= Task to complete =
When every entry has been read, print each one back exactly.
———
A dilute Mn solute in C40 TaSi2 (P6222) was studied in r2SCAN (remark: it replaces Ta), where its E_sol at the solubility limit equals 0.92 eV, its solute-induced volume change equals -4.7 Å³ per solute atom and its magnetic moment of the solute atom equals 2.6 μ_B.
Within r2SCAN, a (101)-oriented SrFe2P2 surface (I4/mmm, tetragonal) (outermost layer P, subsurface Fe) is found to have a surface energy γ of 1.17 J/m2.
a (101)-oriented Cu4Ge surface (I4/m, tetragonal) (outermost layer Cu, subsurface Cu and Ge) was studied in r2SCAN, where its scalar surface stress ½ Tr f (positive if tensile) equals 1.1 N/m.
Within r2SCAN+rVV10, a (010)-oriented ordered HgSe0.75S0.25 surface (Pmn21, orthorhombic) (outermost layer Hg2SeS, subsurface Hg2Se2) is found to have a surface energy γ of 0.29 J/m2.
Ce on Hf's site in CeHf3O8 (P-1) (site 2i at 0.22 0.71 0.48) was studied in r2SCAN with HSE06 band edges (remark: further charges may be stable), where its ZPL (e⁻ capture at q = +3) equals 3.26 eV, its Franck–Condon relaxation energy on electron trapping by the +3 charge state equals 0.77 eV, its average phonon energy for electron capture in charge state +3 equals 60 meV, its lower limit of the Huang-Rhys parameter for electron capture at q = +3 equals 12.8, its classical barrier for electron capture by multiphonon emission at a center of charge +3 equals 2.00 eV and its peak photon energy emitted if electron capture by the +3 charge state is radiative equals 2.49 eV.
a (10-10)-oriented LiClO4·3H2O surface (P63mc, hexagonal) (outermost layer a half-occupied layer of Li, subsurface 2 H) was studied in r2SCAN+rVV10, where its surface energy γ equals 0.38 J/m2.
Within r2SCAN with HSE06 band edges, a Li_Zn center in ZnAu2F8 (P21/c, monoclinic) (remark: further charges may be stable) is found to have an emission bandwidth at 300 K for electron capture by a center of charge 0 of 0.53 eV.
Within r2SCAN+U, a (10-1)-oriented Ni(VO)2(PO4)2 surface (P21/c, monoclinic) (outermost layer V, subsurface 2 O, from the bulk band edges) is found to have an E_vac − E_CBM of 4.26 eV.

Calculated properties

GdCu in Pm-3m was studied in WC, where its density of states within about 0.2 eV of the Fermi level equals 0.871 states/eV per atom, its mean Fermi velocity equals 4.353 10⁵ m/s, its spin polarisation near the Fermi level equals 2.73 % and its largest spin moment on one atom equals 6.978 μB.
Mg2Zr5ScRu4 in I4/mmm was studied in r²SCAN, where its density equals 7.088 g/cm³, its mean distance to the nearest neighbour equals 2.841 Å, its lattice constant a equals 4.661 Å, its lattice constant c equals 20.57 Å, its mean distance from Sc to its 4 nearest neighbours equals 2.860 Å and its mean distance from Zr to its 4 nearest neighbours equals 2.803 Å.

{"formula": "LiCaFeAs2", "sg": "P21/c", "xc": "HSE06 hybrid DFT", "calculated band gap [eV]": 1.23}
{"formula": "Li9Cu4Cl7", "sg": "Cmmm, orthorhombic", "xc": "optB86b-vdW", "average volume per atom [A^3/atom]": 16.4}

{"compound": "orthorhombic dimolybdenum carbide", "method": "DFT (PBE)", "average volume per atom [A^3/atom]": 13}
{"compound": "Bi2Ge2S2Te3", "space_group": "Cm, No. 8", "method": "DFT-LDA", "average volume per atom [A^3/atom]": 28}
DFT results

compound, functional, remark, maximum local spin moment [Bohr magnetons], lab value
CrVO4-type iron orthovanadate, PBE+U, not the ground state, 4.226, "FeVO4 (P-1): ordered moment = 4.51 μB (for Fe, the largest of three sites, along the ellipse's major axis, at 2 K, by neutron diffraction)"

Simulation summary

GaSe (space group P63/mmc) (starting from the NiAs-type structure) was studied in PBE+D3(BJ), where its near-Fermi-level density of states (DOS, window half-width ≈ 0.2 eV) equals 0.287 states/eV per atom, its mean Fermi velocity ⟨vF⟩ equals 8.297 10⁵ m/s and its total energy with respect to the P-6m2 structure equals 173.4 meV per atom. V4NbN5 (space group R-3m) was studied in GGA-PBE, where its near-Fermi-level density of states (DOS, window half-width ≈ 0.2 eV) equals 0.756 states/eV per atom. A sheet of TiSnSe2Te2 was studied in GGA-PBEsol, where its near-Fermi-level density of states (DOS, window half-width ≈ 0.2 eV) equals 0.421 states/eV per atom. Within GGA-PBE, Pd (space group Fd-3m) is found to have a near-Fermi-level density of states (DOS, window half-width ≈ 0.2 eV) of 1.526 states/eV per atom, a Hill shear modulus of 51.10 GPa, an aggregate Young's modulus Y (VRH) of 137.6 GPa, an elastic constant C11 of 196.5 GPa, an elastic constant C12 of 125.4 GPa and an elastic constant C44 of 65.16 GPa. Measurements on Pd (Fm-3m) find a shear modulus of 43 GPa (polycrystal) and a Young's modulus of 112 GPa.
———
= Task output =
A dilute Mn solute in C40 TaSi2 (P6222) was studied in r2SCAN (remark: it replaces Ta), where its E_sol at the solubility limit equals 0.92 eV, its solute-induced volume change equals -4.7 Å³ per solute atom and its magnetic moment of the solute atom equals 2.6 μ_B.
Within r2SCAN, a (101)-oriented SrFe2P2 surface (I4/mmm, tetragonal) (outermost layer P, subsurface Fe) is found to have a surface energy γ of 1.17 J/m2.
a (101)-oriented Cu4Ge surface (I4/m, tetragonal) (outermost layer Cu, subsurface Cu and Ge) was studied in r2SCAN, where its scalar surface stress ½ Tr f (positive if tensile) equals 1.1 N/m.
Within r2SCAN+rVV10, a (010)-oriented ordered HgSe0.75S0.25 surface (Pmn21, orthorhombic) (outermost layer Hg2SeS, subsurface Hg2Se2) is found to have a surface energy γ of 0.29 J/m2.
Ce on Hf's site in CeHf3O8 (P-1) (site 2i at 0.22 0.71 0.48) was studied in r2SCAN with HSE06 band edges (remark: further charges may be stable), where its ZPL (e⁻ capture at q = +3) equals 3.26 eV, its Franck–Condon relaxation energy on electron trapping by the +3 charge state equals 0.77 eV, its average phonon energy for electron capture in charge state +3 equals 60 meV, its lower limit of the Huang-Rhys parameter for electron capture at q = +3 equals 12.8, its classical barrier for electron capture by multiphonon emission at a center of charge +3 equals 2.00 eV and its peak photon energy emitted if electron capture by the +3 charge state is radiative equals 2.49 eV.
a (10-10)-oriented LiClO4·3H2O surface (P63mc, hexagonal) (outermost layer a half-occupied layer of Li, subsurface 2 H) was studied in r2SCAN+rVV10, where its surface energy γ equals 0.38 J/m2.
Within r2SCAN with HSE06 band edges, a Li_Zn center in ZnAu2F8 (P21/c, monoclinic) (remark: further charges may be stable) is found to have an emission bandwidth at 300 K for electron capture by a center of charge 0 of 0.53 eV.
Within r2SCAN+U, a (10-1)-oriented Ni(VO)2(PO4)2 surface (P21/c, monoclinic) (outermost layer V, subsurface 2 O, from the bulk band edges) is found to have an E_vac − E_CBM of 4.26 eV.

Calculated properties

GdCu in Pm-3m was studied in WC, where its density of states within about 0.2 eV of the Fermi level equals 0.871 states/eV per atom, its mean Fermi velocity equals 4.353 10⁵ m/s, its spin polarisation near the Fermi level equals 2.73 % and its largest spin moment on one atom equals 6.978 μB.
Mg2Zr5ScRu4 in I4/mmm was studied in r²SCAN, where its density equals 7.088 g/cm³, its mean distance to the nearest neighbour equals 2.841 Å, its lattice constant a equals 4.661 Å, its lattice constant c equals 20.57 Å, its mean distance from Sc to its 4 nearest neighbours equals 2.860 Å and its mean distance from Zr to its 4 nearest neighbours equals 2.803 Å.

{"formula": "LiCaFeAs2", "sg": "P21/c", "xc": "HSE06 hybrid DFT", "calculated band gap [eV]": 1.23}
{"formula": "Li9Cu4Cl7", "sg": "Cmmm, orthorhombic", "xc": "optB86b-vdW", "average volume per atom [A^3/atom]": 16.4}

{"compound": "orthorhombic dimolybdenum carbide", "method": "DFT (PBE)", "average volume per atom [A^3/atom]": 13}
{"compound": "Bi2Ge2S2Te3", "space_group": "Cm, No. 8", "method": "DFT-LDA", "average volume per atom [A^3/atom]": 28}
DFT results

compound, functional, remark, maximum local spin moment [Bohr magnetons], lab value
CrVO4-type iron orthovanadate, PBE+U, not the ground state, 4.226, "FeVO4 (P-1): ordered moment = 4.51 μB (for Fe, the largest of three sites, along the ellipse's major axis, at 2 K, by neutron diffraction)"

Simulation summary

GaSe (space group P63/mmc) (starting from the NiAs-type structure) was studied in PBE+D3(BJ), where its near-Fermi-level density of states (DOS, window half-width ≈ 0.2 eV) equals 0.287 states/eV per atom, its mean Fermi velocity ⟨vF⟩ equals 8.297 10⁵ m/s and its total energy with respect to the P-6m2 structure equals 173.4 meV per atom. V4NbN5 (space group R-3m) was studied in GGA-PBE, where its near-Fermi-level density of states (DOS, window half-width ≈ 0.2 eV) equals 0.756 states/eV per atom. A sheet of TiSnSe2Te2 was studied in GGA-PBEsol, where its near-Fermi-level density of states (DOS, window half-width ≈ 0.2 eV) equals 0.421 states/eV per atom. Within GGA-PBE, Pd (space group Fd-3m) is found to have a near-Fermi-level density of states (DOS, window half-width ≈ 0.2 eV) of 1.526 states/eV per atom, a Hill shear modulus of 51.10 GPa, an aggregate Young's modulus Y (VRH) of 137.6 GPa, an elastic constant C11 of 196.5 GPa, an elastic constant C12 of 125.4 GPa and an elastic constant C44 of 65.16 GPa. Measurements on Pd (Fm-3m) find a shear modulus of 43 GPa (polycrystal) and a Young's modulus of 112 GPa.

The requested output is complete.